At the beginning was this problem asked to 11th-12th Grade students:
 

Let C a vertical cylinder of radius R_C = 10, and S a steel sphere of radius R = 4.
We place S into C and fill it with water up to the moment the water reaches the top of S.
Let V the volume of the water we used.
We then remove S and replaces it by another steel sphere S' with radius R' <> 4. Could it be that the free surface of the water reaches exactly the top of S'?
If it is so what is then the value of R'?

Mathematically does the equation (𝝅R_C²) ⨯ (2R) - (4 𝝅R_S³/3) = (𝝅R_C²) ⨯ (2R') - (4/3 𝝅R^'3), where R_C = 10 and R = 4, have other strictly positive solutions than the trivial one R' = R?

The answer here is yes: R' = 552^1/2 -2 ≅ 9.7473.. .

When I read this problem, I immediately asked myself the following question "Does a second sphere S' always exists whatever the values R_C > 0 and R ∊ (0, R_C]?".

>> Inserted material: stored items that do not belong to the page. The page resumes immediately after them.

First-principles data

[r2SCAN] SrMg2Al (#63): average Sr Bader charge = 1.26 e, average Mg Bader charge = 0.82 e, average Al Bader charge = -2.89 e
[r2SCAN] MnCo5Ga4 (P4/mmm): J_s = 0.48 T, spin polarization P at the Fermi energy = 11 %
[r2SCAN] V13Mo3 (#38): density of states at the Fermi level = 1.35 per eV per atom
[r²SCAN+U shifted to the HSE06 gap] Ac3WO7 (#63): calculated onset energy in excess of the band gap E_g = 0.40 eV, photon energy hν at the 10 per micron onset of direct absorption = 3.87 eV, direct contribution to the absorption coefficient at 589 nm = 0.34 per μm, ideal solar conversion efficiency of a 0.5 micron thick PV cell without phonon-assisted absorption = 9.2 %
[r2SCAN] CaCu3In2 (#63): wavelength of the dip in reflectivity = 690 nm, reflectance at the local minimum of the reflection spectrum = 64 %
[r2SCAN] FeIr4CuGa2 (#123): nearest-neighbour bond length d(Fe–Ir) = 2.59 Å, nearest-neighbour bond length d(Ir–Ga) = 2.59 Å, nearest-neighbour bond length d(Ir–Cu) = 2.60 Å
[r²SCAN+rVV10 shifted to the HSE06 gap] RbK2ZnCl5 (#140): photon energy hν at the 1 per micron onset of direct absorption = 5.88 eV, calculated onset energy in excess of the band gap E_g = 0.17 eV, photon energy hν at the 10 per micron onset of direct absorption = 6.84 eV, direct contribution to the absorption coefficient at 589 nm = 0.00 per μm, ideal solar conversion efficiency of a 0.5 micron thick PV cell without phonon-assisted absorption = 0.0 %
[r2SCAN] Pa2VF11 (#15): formation enthalpy = -3.85 eV atom⁻¹
[r²SCAN+U] CsNpF6 (#148): energy separation between the spin-up and spin-down valence band maxima = 2.02 eV, E_CBM(opposite spin) − E_CBM = 0.50 eV
[r²SCAN+rVV10] NH3BH3 (#31): valence-band separation E_v1 − E_v2 = 0.22 eV
[r2SCAN] NbMnFeGa (F-43m): elastic tensor component C11 = 171 GPa, elastic tensor component C12 = 132 GPa, elastic tensor component C44 = 104 GPa
[HSE06] Hf2ZrNi2Pd2P4 (Pm): calculated energy band gap = 0.00 eV
[r2SCAN] Am2O2I (#12): mean Bader atomic volume of americium = 21.3 Å^3, mean Bader atomic volume of oxygen = 14.0 Å^3, mean Bader atomic volume of iodine = 42.1 Å^3
[r²SCAN+U+rVV10] KAgCrCl6 (#5): V/N = 26.6 Å3/atom
[r2SCAN] Na2BeSe2 (#72): elastic tensor component C44 = 14.4 GPa, elastic tensor component C55 = 22.3 GPa, elastic tensor component C66 = 17.9 GPa
[r²SCAN+rVV10] Cs2Cd2SeS2 (C2/m): nearest-neighbour bond length d(Cd–S) = 2.58 Å, nearest-neighbour bond length d(Cd–Se) = 2.58 Å, nearest-neighbour bond length d(Cs–Se) = 3.48 Å
[r²SCAN+rVV10] Ba2ThTiS6 (#12): electric field gradient V_zz at Ba = -4.59 ×10²¹ V/m², EFG asymmetry parameter η at the Ba site = 0.74, Ba quadrupolar coupling magnitude = 26.2 MHz, highest NQR transition frequency for Ba = 14.2 MHz, electric field gradient V_zz at Th = 6.16 ×10²¹ V/m², EFG asymmetry parameter η at the Th site = 0.73
[r²SCAN+rVV10 shifted to the HSE06 gap] WMo3Se4S4 (#156): long-wavelength limit of the optical refractive index n_∞ = 3.55, ε_∞ = 12.6, index of refraction n for 589 nm light = 4.42, double refraction at long wavelengths = 0.776, birefringence at a wavelength of 589 nm = 1.523, photon energy hν at the 1 per micron onset of direct absorption = 1.79 eV
[r2SCAN] LaTaN2 (#166): ε″ (interband, 3 eV) = 3.8, ε″ (interband, 5 eV) = 4.7
[HSE06] RbKRu2S4 (C2): calculated energy band gap = 0.87 eV
[r²SCAN+rVV10] DyTlPo2 (#166): V/N = 35.9 Å3/atom
[r²SCAN shifted to the HSE06 gap] LaPtAlO6 (#149): calculated onset energy in excess of the band gap E_g = 0.00 eV, photon energy hν at the 10 per micron onset of direct absorption = 0.50 eV, direct contribution to the absorption coefficient at 589 nm = 26 per μm, ideal solar conversion efficiency of a 0.5 micron thick PV cell without phonon-assisted absorption = 11.4 %
[r²SCAN + SOC] Cu3NbSeS3 (#160): spin-orbit-induced spin splitting in the valence band = 0.00 meV, conduction-band spin splitting = 0.00 meV, spin-splitting parameter α of the conduction band = 0.07 eV Å
[r²SCAN+rVV10] Na2Ca3PaSe6 (#12): V/N = 25.7 Å3/atom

In the attached worksheet I used two different Maple tools to answer this question:

• firstly solve+assumptions plus plots:-inequal to visualize the (R_C, R) domain where S' exists,
• next solve/parametric to present another way to get the characterization of this same domain.

The problem is that solve+assumptions and plots:-inequal both give the same correct result but solve/parametric does not.
PlotsInequal_vs_SolveParametric.mw

For this specific problem solve/parametric fails finding the correct result.
Is that a bug or did I misuse it?

Thanks in advance